- **What to do**:
Gather each line in the entries that includes the string "differ".

- **Data in this exercise**:
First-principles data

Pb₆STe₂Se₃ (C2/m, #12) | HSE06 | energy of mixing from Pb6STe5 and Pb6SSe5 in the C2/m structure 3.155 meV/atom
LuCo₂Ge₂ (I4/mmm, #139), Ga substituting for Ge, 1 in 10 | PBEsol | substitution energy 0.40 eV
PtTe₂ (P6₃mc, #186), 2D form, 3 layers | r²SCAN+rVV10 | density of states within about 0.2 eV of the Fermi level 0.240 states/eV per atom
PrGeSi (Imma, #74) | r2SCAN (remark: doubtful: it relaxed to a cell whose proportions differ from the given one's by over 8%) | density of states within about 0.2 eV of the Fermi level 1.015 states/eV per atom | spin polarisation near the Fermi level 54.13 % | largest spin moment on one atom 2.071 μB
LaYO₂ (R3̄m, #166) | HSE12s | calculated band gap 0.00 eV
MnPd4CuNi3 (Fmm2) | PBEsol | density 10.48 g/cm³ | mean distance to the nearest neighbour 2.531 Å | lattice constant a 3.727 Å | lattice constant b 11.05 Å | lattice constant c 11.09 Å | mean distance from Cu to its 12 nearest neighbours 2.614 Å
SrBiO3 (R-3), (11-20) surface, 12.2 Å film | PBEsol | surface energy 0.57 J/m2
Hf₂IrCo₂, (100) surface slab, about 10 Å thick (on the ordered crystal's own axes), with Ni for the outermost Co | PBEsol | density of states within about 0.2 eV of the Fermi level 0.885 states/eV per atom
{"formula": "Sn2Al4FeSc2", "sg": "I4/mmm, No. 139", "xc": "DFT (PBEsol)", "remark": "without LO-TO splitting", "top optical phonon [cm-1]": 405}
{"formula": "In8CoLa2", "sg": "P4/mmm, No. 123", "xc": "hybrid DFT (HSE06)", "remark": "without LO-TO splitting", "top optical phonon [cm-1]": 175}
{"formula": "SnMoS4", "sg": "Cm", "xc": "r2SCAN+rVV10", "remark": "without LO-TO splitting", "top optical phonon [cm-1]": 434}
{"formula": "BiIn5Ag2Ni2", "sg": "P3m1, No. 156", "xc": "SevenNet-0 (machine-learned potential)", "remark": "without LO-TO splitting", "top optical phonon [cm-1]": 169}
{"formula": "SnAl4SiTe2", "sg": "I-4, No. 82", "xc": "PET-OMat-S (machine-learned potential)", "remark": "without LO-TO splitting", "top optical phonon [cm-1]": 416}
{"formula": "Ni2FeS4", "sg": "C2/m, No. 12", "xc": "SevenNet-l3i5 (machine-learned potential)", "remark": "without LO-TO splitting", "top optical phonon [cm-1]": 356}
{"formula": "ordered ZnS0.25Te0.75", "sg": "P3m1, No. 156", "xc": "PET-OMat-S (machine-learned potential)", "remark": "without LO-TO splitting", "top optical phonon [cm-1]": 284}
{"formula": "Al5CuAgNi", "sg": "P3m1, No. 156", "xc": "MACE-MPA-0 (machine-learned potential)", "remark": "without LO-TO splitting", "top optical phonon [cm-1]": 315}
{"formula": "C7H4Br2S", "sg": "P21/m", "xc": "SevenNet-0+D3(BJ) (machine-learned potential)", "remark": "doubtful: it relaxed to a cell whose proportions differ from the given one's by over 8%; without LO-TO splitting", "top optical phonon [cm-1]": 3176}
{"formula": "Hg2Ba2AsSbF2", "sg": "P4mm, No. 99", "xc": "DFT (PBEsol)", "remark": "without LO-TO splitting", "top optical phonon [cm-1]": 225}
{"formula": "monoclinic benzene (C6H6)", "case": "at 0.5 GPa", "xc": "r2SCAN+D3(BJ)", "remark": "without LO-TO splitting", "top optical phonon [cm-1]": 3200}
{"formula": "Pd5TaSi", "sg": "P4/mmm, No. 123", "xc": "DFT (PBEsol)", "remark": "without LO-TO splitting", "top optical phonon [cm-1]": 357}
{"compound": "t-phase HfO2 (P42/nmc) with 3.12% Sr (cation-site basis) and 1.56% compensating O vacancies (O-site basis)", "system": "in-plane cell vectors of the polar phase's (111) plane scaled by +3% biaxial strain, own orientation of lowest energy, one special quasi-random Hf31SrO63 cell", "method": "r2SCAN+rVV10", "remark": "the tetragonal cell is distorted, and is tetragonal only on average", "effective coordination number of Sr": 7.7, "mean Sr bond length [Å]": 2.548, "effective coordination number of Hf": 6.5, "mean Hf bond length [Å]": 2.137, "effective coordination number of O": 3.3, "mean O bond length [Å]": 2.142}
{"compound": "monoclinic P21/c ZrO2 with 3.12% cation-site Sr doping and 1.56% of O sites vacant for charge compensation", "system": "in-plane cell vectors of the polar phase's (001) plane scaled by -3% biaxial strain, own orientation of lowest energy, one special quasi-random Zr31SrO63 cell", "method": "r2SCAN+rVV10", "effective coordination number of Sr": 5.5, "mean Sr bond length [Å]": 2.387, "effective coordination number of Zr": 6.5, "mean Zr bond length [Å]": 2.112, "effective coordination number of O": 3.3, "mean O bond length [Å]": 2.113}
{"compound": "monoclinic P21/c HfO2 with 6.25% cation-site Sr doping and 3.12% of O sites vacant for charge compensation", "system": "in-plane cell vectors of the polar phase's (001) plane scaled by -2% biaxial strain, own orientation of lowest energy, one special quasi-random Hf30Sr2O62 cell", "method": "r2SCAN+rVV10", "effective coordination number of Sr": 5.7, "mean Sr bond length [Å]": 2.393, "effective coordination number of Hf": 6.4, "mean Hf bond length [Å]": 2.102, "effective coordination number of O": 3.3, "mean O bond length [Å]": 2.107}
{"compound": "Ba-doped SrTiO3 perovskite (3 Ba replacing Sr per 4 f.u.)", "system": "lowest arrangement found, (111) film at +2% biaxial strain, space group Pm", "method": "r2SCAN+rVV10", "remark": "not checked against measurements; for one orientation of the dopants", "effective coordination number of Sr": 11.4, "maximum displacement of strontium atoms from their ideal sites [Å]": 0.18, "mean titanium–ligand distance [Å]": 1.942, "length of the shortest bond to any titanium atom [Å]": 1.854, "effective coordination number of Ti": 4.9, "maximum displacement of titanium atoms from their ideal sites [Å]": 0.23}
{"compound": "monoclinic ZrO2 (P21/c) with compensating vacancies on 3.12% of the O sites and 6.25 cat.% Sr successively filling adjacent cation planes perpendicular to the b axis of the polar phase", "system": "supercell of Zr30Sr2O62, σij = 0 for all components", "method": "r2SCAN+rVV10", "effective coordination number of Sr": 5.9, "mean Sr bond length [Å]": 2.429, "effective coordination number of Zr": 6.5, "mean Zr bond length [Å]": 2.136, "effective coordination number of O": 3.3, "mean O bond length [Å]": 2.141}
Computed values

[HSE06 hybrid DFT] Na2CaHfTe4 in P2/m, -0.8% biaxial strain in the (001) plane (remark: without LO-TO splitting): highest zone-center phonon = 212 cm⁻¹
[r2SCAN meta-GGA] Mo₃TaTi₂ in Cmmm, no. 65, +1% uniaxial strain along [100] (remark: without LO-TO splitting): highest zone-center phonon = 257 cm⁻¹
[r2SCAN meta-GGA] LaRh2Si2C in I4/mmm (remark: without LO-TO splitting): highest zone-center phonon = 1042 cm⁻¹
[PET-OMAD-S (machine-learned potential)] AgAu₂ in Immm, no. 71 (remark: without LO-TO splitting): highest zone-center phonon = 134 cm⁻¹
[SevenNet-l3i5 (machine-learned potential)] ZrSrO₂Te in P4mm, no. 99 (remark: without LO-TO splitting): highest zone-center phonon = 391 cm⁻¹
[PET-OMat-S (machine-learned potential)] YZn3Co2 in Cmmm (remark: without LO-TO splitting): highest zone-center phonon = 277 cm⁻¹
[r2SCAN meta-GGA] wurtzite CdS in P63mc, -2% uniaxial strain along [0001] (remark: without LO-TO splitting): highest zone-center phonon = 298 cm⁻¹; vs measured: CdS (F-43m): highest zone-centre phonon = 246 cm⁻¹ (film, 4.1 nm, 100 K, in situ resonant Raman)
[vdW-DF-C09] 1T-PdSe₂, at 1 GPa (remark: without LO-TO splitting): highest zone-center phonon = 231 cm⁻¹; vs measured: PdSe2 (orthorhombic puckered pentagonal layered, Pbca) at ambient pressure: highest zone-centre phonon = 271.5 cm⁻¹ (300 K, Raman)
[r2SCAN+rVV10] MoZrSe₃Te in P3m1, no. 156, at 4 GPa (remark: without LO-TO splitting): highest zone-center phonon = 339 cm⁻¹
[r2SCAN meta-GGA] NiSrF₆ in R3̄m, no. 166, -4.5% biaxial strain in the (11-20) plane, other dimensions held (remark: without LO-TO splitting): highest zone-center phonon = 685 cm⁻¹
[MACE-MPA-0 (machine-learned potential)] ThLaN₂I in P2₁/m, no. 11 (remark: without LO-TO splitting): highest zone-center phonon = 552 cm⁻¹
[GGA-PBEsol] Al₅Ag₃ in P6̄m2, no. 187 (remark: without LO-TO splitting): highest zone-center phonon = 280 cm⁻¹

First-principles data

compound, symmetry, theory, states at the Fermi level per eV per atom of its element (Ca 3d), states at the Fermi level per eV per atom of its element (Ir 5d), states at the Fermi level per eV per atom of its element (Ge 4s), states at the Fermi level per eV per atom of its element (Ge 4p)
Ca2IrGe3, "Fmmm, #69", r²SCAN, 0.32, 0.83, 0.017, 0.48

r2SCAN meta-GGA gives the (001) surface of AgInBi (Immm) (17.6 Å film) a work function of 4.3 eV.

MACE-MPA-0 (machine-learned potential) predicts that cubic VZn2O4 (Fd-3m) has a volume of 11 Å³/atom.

- **The completed task**:
PrGeSi (Imma, #74) | r2SCAN (remark: doubtful: it relaxed to a cell whose proportions differ from the given one's by over 8%) | density of states within about 0.2 eV of the Fermi level 1.015 states/eV per atom | spin polarisation near the Fermi level 54.13 % | largest spin moment on one atom 2.071 μB
{"formula": "C7H4Br2S", "sg": "P21/m", "xc": "SevenNet-0+D3(BJ) (machine-learned potential)", "remark": "doubtful: it relaxed to a cell whose proportions differ from the given one's by over 8%; without LO-TO splitting", "top optical phonon [cm-1]": 3176}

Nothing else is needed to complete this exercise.